On November 19, Sadr announced that he was disbanding his armed militia, the Promised Day Brigade.
The Promised Day Brigade is the formal successor of the Mehdi Army, the all-powerful force of Shiite militiamen that accompanied Sadr’s rise to power and influence since 2003. Sadr knows that he cannot support his 73-man parliamentary bloc unless there are armed men on the streets willing to enforce his commands. It is those militiamen that made Sadr the man he is today. During the early years of the US occupation, they staged an insurgency against the Americans at his orders, winning minds and hearts within the Shiite community.
In 2005-2006, they protected the Shiite neighborhoods of Baghdad, after the breakdown of the Iraqi Army, and did not hesitate to abduct, torture, or kill those who were perceived as a threat, mainly al-Qaeda-affiliates or former members of Saddam Hussein’s army, security services, or the Baath Party. Then in 2014, these very same militias teamed up to fight ISIS in Iraq, once again marketing themselves as saviors of the Iraqi people. Sadr cannot do without the Promised Day Brigade, and he knows it.

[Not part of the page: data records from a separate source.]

Within r2SCAN+rVV10, a (110) slab of MgSc2Fe (P4/mmm) (t_film = 4.4 Å) is found to have a net magnetic moment of 0.28 μB per atom. VTeI (P21/m) was studied in HSEsol, where its net magnetic moment equals 0.67 μB per atom. Within HSEsol, a (100) slab of GdPt2Si2 (P4/nmm) (t_film = 6.3 Å) is found to have a net magnetic moment of 1.50 μB per atom. Within TM, a (10-10) slab of Sr2Ni3 (P-3m1) (t_film = 7.0 Å) is found to have a net magnetic moment of 0.24 μB per atom. NpNi2Ge2 (I4/mmm) was studied in r²SCAN (remark: not the ground state), where its net magnetic moment equals 0.88 μB per atom. Within HSE06, SrRuAlO6 (P312) is found to have a net magnetic moment of 0.11 μB per atom. Within BEEF-vdW, Mn4C (Pm-3m) is found to have a net magnetic moment of 1.95 μB per atom. Within PBEsol, a (010) slab of La2NiPtO6 (P21/c) (t_film = 5.7 Å) is found to have a net magnetic moment of 0.20 μB per atom. PtV2Se6 (C2/m) was studied in r2SCAN+D3(BJ), where its net magnetic moment equals 0.25 μB per atom. The (110) surface of FeGeO3 clinopyroxene (C2/c) (13.0 Å film) was studied in vdW-DF, where its net magnetic moment equals 0.80 μB per atom. Mn5ZnGa4 (P4/mmm) was studied in r²SCAN, where its net magnetic moment equals 1.47 μB per atom. A (11-20) slab of Cr2TaNbC4 (R-3m) (t_film = 4.6 Å) was studied in HISS, where its net magnetic moment equals 0.58 μB per atom. Within HSE06, a (10-10) slab of Mn2Rh3Sb (P-3m1) (t_film = 11.3 Å) is found to have a net magnetic moment of 1.59 μB per atom. Within r²SCAN, a (11-20) slab of RhNiCu2 (R-3m) (t_film = 6.4 Å) is found to have a net magnetic moment of 0.32 μB per atom. Within HSE06, Cr2Se2ClI (Pmm2) is found to have a net magnetic moment of 1.00 μB per atom. Nb4Mn6SiGe (P-3m1) was studied in HSE06, where its net magnetic moment equals 1.60 μB per atom. Within PBEsol, Mn3CuFe2Ge6 (C2/m) is found to have a net magnetic moment of 0.60 μB per atom. Within r²SCAN, Fe3Co (P4/nmm) is found to have a net magnetic moment of 2.49 μB per atom. Experiment gives Fe0.75Co0.25 (alloy, Im-3m) a saturation moment per atom of 2.45 μB (magnetization). Within PBEsol, a (001) slab of V4AgS8 (I-4m2) (t_film = 9.6 Å) is found to have a net magnetic moment of 0.17 μB per atom. Within r²SCAN, a (100) slab of TiCo3 (I4/mmm) (t_film = 5.3 Å) (remark: doubtful) is found to have a net magnetic moment of 0.94 μB per atom. Within PBEsol, the (10-10) surface of Fe3Al (P63/mmc) (8.8 Å film) is found to have a net magnetic moment of 1.54 μB per atom. A (100) slab of UPtGe (Imm2) (t_film = 8.7 Å) was studied in PBEsol, where its net magnetic moment equals 0.72 μB per atom. Within HSE06, the (11-20) surface of KRuTeO6 (P312) (7.8 Å film) (remark: not the ground state) is found to have a net magnetic moment of 0.19 μB per atom. Within PBEsol, a (10-10)-oriented slab of Zr3CoNi2Al3 (thickness: approx. 12 Å, indexing: ordered cell, substitution: Fe for outermost Ni) is found to have a net magnetic moment of 0.02 μB per atom. Cr2Ga2Se3S3 (Cm) was studied in r2SCAN+rVV10, where its net magnetic moment equals 0.60 μB per atom. A (010) slab of NbMoAl6 (C2/m) (t_film = 3.9 Å) was studied in HSE06, where its net magnetic moment equals 0.06 μB per atom. A (11-20) slab of LaRuCo2 (R3m) (t_film = 8.3 Å) was studied in r2SCAN+rVV10, where its net magnetic moment equals 1.04 μB per atom. A (101) slab of Fe2Ge (I4/mmm) (t_film = 11.3 Å) was studied in r²SCAN, where its net magnetic moment equals 1.77 μB per atom. The (110) surface of Fe3Co2Pd (P4/mmm) (7.7 Å film) was studied in HSE06, where its net magnetic moment equals 2.23 μB per atom. The (010) surface of FeCo5 (Cmmm) (5.3 Å film) was studied in r²SCAN, where its net magnetic moment equals 2.07 μB per atom. Co3Pd (P63/mmc) was studied in r²SCAN, where its net magnetic moment equals 1.49 μB per atom. Within HISS, a (100) slab of K2CuVSe4 (Fddd) (t_film = 4.2 Å) is found to have a net magnetic moment of 0.25 μB per atom.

First-principles data

| compound | symmetry | case | method | remark | result |
|---|---|---|---|---|---|
| S4Te2Zr3 | P-3m1 | biaxially strained by +1% in the (0001) plane | r2SCAN+rVV10 | - | lowest optical phonon at the zone centre (negative if imaginary) 19.32 cm⁻¹ |
| As4Be2SiSn | I-4 | biaxially strained by -0.8% in the (110) plane | GW (G0W0@r2SCAN) | - | theoretical smallest direct gap 1.533 eV |
| BTe | R-3m | - | SG4 | doubtful: it includes the strain energy of another functional's geometry | formation energy 0.20 eV per atom |
| NbTaV4 | F-43m | - | DFT (PBEsol) | - | shear modulus (Hill average) 32.43 GPa; Young's modulus (Hill average) 92.43 GPa; elastic constant C11 253.2 GPa; elastic constant C12 182.1 GPa; elastic constant C44 30.50 GPa; Drude plasma energy (mean over directions) 3.379 eV |
| S2Se4Sn2V | P3m1 | lattice fixed to that of TaSn2S2Se4 | rVV10 | - | mean distance to the nearest neighbour 2.637 Å; mean distance from the V site to its 6 nearest neighbours 2.543 Å |
| Sc3RhIn2 | P4/mmm | - | DFT (PBEsol) | - | density of states within about 0.2 eV of the Fermi level 0.649 states/eV per atom |
| Ag2BaSe2 | I4/mmm | - | HSE06 hybrid DFT | - | formation energy -1.02 eV per atom |
| ilmenite-type GeO3Zn | - | - | rigid-ion Morse (force field) | - | highest zone-centre vibration of the computed cell 866.4 cm⁻¹ |
| Cl6HgNa2Pb | R3 | uniaxial strain ε = -0.75% along [1-100] | r2SCAN meta-GGA | - | static dielectric constant 12.3 |
| GeSiSn | Cm | - | r2SCAN meta-GGA | - | density 4.765 g/cm³; mean distance to the nearest neighbour 2.475 Å; mean distance from Ge to its 4 nearest neighbours 2.570 Å; mean distance from Sn to its 4 nearest neighbours 2.621 Å |
| BaGe2O6Pb | Fm-3m | - | WC | - | theoretical band gap 0.00 eV |
| As2Cu6O6SSe | R3 | - | r2SCAN meta-GGA | - | volume 17.6 Å³ per atom |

First-principles data

- CaCu2In (space group P4/mmm): HSE06 hybrid DFT bulk elastic modulus 52 GPa
- ScAg5 (space group P4/mmm): DFT (PBEsol) bulk elastic modulus 108 GPa
- Cr2IrAu5 (space group I4/mmm): DFT (PBEsol) bulk elastic modulus 187 GPa
- Nb3Sb (space group Pm-3n): PET-OMAD-S (machine-learned potential) bulk elastic modulus 166 GPa
- MgBiSbF8 (space group Cm): rVV10 bulk elastic modulus 65 GPa
- Na3Ag2AuF6 (space group C2/m): AM05 bulk elastic modulus 39 GPa
- Ba2ZrTiN4 (space group P4mm): DFT (PBEsol) bulk elastic modulus 110 GPa
- Mn2PdGe (space group P4/mmm): DFT (PBEsol) bulk elastic modulus 139 GPa
- TaTiN2 (space group Pmma): MACE-MPA-0 (machine-learned potential) bulk elastic modulus 319 GPa
- ScRuNiAl (space group F-43m): HSE06 hybrid DFT bulk elastic modulus 165 GPa
- LuScO2 (space group R-3m): SevenNet-l3i5 (machine-learned potential) bulk elastic modulus 98 GPa
- ordered Sc0.8In0.2N (space group I4/m): PET-OMat-S (machine-learned potential) bulk elastic modulus 183 GPa
- ZrOsIrAl (space group F-43m): DFT (PBEsol) bulk elastic modulus 236 GPa
- BaCaGeBi (space group Pmmm): PET-OMAD-S (machine-learned potential) bulk elastic modulus 36 GPa
- YGaO2S (space group P4mm): SevenNet-0 (machine-learned potential) bulk elastic modulus 89 GPa
- Ag4Sn2Se3STe2 (space group P1): DFT (PBEsol) bulk elastic modulus 50 GPa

Calculated properties

[SevenNet-l3i5 (machine-learned potential)] GaMn3Hf2 (P63/mmc) (remark: without LO-TO splitting): highest zone-center phonon = 265 cm⁻¹
[PBEsol] ordered NiRuCo2Si1.5Ge0.5 (Pm): magnetic moment = 0.12 μB per atom
[PBEsol] InAlO3, (100) film, about 10 Å thick (on the ordered crystal's own axes), with S for the outermost O: electron affinity = 4.92 eV
[HSE06] SrTiN2 (P4/nmm), (100) surface, 13.5 Å film: calculated band gap = 2.36 eV; vs measured: bulk SrTiN2 (P4/nmm): band gap 1.63 eV (polycrystal, optical absorption edge)
[r2SCAN] TaTi (Cmmm): lattice constant a = 4.699 Å, lattice constant b = 16.04 Å, lattice constant c = 4.672 Å, density = 10.79 g/cm³, mean distance to the nearest neighbour = 2.769 Å, shortest distance between two atoms = 2.728 Å
[r2SCAN] InAg2Zr (P4mm), (110) surface plane, 6.8 Å thick film: work function = 4.12 eV
[HSE06] Ga4BAs5 (R3m), neutral missing Ga atom (site 1 of 4), 40-atom simulation cell: calculated gap between filled and empty levels = 0.000 eV
[PET-MAD-S 1.6 (machine-learned potential)] Cu4MgCa2Si3 (P-4m2), Bi incorporated on the Si sublattice (4-fold site), 1-in-12 replacement: substitution energy = 0.16 eV
[WC] Al3PdSc3Si2 (P-62m) (remark: doubtful: it includes the strain energy of another functional's geometry): formation energy = -0.84 eV per atom
[HSE06] Mg6Ga5Al (Immm), neutral Mg vacancy (next to 2 Al, 6 Ga and 4 Mg), 36-atom cell: density of states within about 0.4 eV of the Fermi level = 0.315 states/eV per atom
[HSE06] ZnAuLaAs2 (P3m1), neutral As antisite on the Zn site, 45-atom simulation cell: density of states within about 0.4 eV of the Fermi level = 0.134 states/eV per atom
[SCAN+rVV10] Na4CoO4 (P-1), Cl substituting for O (site 4 of 4), 1 in 16 (remark: not the ground state): net spin moment of the cell = 19 μB, largest spin moment on one atom = 3.140 μB
[HSE06] AgAu4 (C2/m): density of states within about 0.4 eV of the Fermi level = 0.226 states/eV per atom
[HISS] tetragonal perovskite MnKF3 (I4/mcm), Cu incorporated on the Mn sublattice, 1-in-8 replacement: calculated gap between filled and empty levels = 3.973 eV, net spin moment of the cell = 4 μB, largest spin moment on one atom = 4.452 μB
[r2SCAN] ordered In0.25Ga0.75Sb (Pm), Si incorporated on the Ga sublattice (site 2 of 3), 1-in-12 replacement: lattice constant a = 7.220 Å, lattice constant b = 4.412 Å, lattice constant c = 7.674 Å, mean distance from the doped site to its 4 nearest neighbours = 2.657 Å, change in volume per atom = 0.569 %
[r2SCAN] Ru5TiSi4 (P4/mmm): lattice constant a = 2.946 Å, lattice constant c = 14.69 Å, density = 8.667 g/cm³, mean distance to the nearest neighbour = 2.536 Å, shortest distance between two atoms = 2.516 Å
Within RPBE, Pb₂TiSnO₆ (P4mm, No. 99) is found to have an effective mass of electrons of 0.79 mₑ. Within DFT (PBEsol), Cd2Zn3S4Se (R3m) is found to have an effective mass of electrons of 0.12 mₑ. Within r²SCAN+D3(BJ), Al4PAs3 (Pmm2) (+1% biaxial strain in the (001) plane) (remark: doubtful) is found to have an effective mass of electrons of 0.33 mₑ. Within DFT (PBEsol), Ga₂Al₂SbAs₃ (P4̄m2, No. 115) is found to have an effective mass of electrons of 0.06 mₑ. SnSi₂O₆ (C2, No. 5) (under biaxial strain of -0.8% in the (001) plane) was studied in DFT (PBEsol), where its effective mass of electrons equals 0.56 mₑ. Within mBJ, FePb₂TaO₆ (C2/m, No. 12) (remark: doubtful) is found to have an effective mass of electrons of 1.28 mₑ. Within DFT-LDA, Sc₂O₂Se (I4/mmm, No. 139) is found to have an effective mass of electrons of 3.06 mₑ. Within rVV10, Mo₂SSeTe₂ (Cm, No. 8) (under +2.25% shear between [100] and [010]) (remark: doubtful: the k-points may have missed a band edge, or a crossing of bands) is found to have an effective mass of electrons of 0.74 mₑ. Pb₂Zn₂STe₃ (Pm, No. 6) was studied in DFT (PBE), where its effective mass of electrons equals 0.14 mₑ. Ga₂AlN₃ (Immm, No. 71) (+0.5% [001] uniaxial strain) was studied in optB88-vdW, where its effective mass of electrons equals 0.28 mₑ. Li₈PbO₆ (octalithium plumbate) (R3̄, No. 148) (pressurized to 2.5 GPa) was studied in LAK, where its effective mass of electrons equals 0.78 mₑ. Within DFT-LDA, α-Bi₂SeO₅ (Aem2, No. 39) (under biaxial strain of -1.5% in the (100) plane) (remark: doubtful) is found to have an effective mass of electrons of 0.70 mₑ. Cd₃Ga₂SnO₈ (Cm, No. 8) ((100) biaxial strain, ε∥ = +2%, ε⊥ = 0) was studied in PBE+D3(BJ) (remark: doubtful: the gap is so narrow that the bands may be inverted), where its effective mass of electrons equals 0.11 mₑ. Within r2SCAN meta-GGA, CdSnMgO₃ (P4mm, No. 99) is found to have an effective mass of electrons of 0.38 mₑ. Within DFT (PBEsol), YLuF₆ (P2/m, No. 10) is found to have an effective mass of electrons of 0.54 mₑ. In₄YSc₃N₈ (P3m1, No. 156) was studied in DFT-LDA, where its effective mass of electrons equals 0.20 mₑ. Within DFT (PBEsol), wurtzite boron nitride ((112̄0) biaxial strain, ε∥ = +1.6%, ε⊥ = 0) is found to have an effective mass of electrons of 0.42 mₑ. Within mBJ, NaCrSe₂ (C2/m, No. 12) (remark: not the ground state; doubtful) is found to have an effective mass of electrons of 0.89 mₑ. Al₂O₃ (alumina) (R3m, No. 160) (-1.2% [0001] uniaxial strain) was studied in PBE+D4, where its effective mass of electrons equals 0.36 mₑ. Within r²SCAN+rVV10+SOC, YSc₂Ga₂N₅ (Imm2, No. 44) (fixed YSc₂In₂N₅ cell) is found to have an effective mass of electrons of 0.17 mₑ. Ca₅ZnO₆ (P6̄m2, No. 187) was studied in optB88-vdW, where its effective mass of electrons equals 0.52 mₑ. BaSrTi₂O₆ (BST50) (Cm, No. 8) was studied in optB86b-vdW, where its effective mass of electrons equals 0.78 mₑ. SnWO₅ (Pm, No. 6) (under biaxial strain of +2.25% in the (010) plane) was studied in r2SCAN meta-GGA (remark: doubtful), where its effective mass of electrons equals 1.26 mₑ. Li7VO6 (R3) was studied in DFT (PBEsol) (remark: doubtful), where its effective mass of electrons equals 2.07 mₑ.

Simulation summary

## Tl2SrPbI6 (space group C2/m)
r2SCAN meta-GGA results
energy of mixing from TlPbI3 and TlSrI3 in the Cmcm structure: 1.224 meV/atom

CuNi2In (#119) by SevenNet-l3i5 (machine-learned potential) => minimum optical phonon frequency ω_min at the Γ point (imaginary modes negative) 106.8 cm^-1
trigonal silver fulminate (AgNCO) (#148) by OFR2 (remark: doubtful: it includes the strain energy of another functional's geometry) => formation energy from the elements 0.3 eV per atom
Pb4CdS3Se2 (#139), +1.2% [001] uniaxial strain by DFT (PBEsol) => total energy per atom referenced to zero strain 1.271 meV atom⁻¹, σ (uniaxial, tension positive) 1.340 GPa
LuCoGe3 (#107) by SevenNet-l3i5 (machine-learned potential) => formation energy from the elements -0.5 eV per atom
C8H14O6Se2 (P-1) by r2SCAN+D3(BJ) => formation energy from the elements -0.5 eV per atom
Ga6AlN2As5 (#8) by hybrid DFT (HSE06) => calculated direct gap Eg,dir 0.886 eV
WCu5 (#38), (100) biaxial strain, ε = -1.5% by DFT (PBEsol) => density of electronic states g(E) within roughly 0.2 eV on either side of the Fermi level 0.543 states/eV per atom, total energy per atom referenced to zero strain 6.752 meV atom⁻¹, direction-averaged in-plane stress σip (positive for tension) -5.866 GPa
Hf2Sn3Te10 (#12) by rev-vdW-DF2 => density of electronic states g(E) within roughly 0.4 eV on either side of the Fermi level 0.583 states/eV per atom
Na5NpO6 (#12), (100) in-plane biaxial strain of +2.25%, no out-of-plane cell relaxation by DFT (PBEsol) (remark: without LO-TO splitting) => highest Γ-point phonon frequency 666 cm^-1
Cs2La2TeSe3 (#156), (11-20) biaxial strain, ε = +3% by DFT (r2SCAN) => mh* (harmonic average over directions) 0.754 m0, total energy per atom referenced to zero strain 12.13 meV atom⁻¹, direction-averaged in-plane stress σip (positive for tension) 1.688 GPa
ZnSnP14 (#62), +1.5% [010] uniaxial strain by DFT (PBEsol) => calculated direct gap Eg,dir 0.973 eV [experiment: unstrained ZnSnP14 (Pnma): band gap 1.6 eV]
SrPdSb3 (#107) by DFT (PBEsol) => formation energy from the elements -0.5 eV per atom
InPd6Te (#123), -1% [110] uniaxial strain by hybrid DFT (HSE06) => density of electronic states g(E) within roughly 0.2 eV on either side of the Fermi level 0.310 states/eV per atom, total energy per atom referenced to zero strain 0.797 meV atom⁻¹, σ (uniaxial, tension positive) -1.512 GPa
MgCd5SeTe5 (#156), at the lattice parameters of MgZn5SeTe5 by WC => calculated bandgap 1.0 eV
C12H16NiO2Te8 (#2) by HSE06+D3(BJ) => formation energy from the elements 0.1 eV per atom
CePdIn2 (#63) by DFT (PBEsol) (remark: doubtful: the average over energy may be far from the value at the Fermi level itself, and can even change the other way) => density of electronic states g(E) within roughly 0.2 eV on either side of the Fermi level 2.944 states/eV per atom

Moreover, this is not the first time that he has called on his militias to surrender their arms. He famously did it back in 2007, also calling on them to freeze all operations. However, this was not for the general good of the Iraqi people, but rather to give himself space to purge the militia from rowdy and undisciplined elements in anticipation of giving it a political and military facelift.
Naming a New Premier
The issue now is who to name as Iraq’s new premier once parliament is called into session. It is no secret that both the Badr Organization and the PMU were hoping to remove the incumbent Mustapha al-Kadhimi, who they view as a threat. Since coming to power in mid-2020, Kadhimi has tried to dismantle their militias, making it a cornerstone of his domestic policy, taking jabs against Kataib Hezbollah and then arresting a top commander from the PMU in May 2021.
Kadhimi was forced to step back after the PMU threatened to topple him by force. Last month, he was sent a strong-worded message through a drone attack at his residence in Baghdad, believed to be the doing of Iran-backed militias.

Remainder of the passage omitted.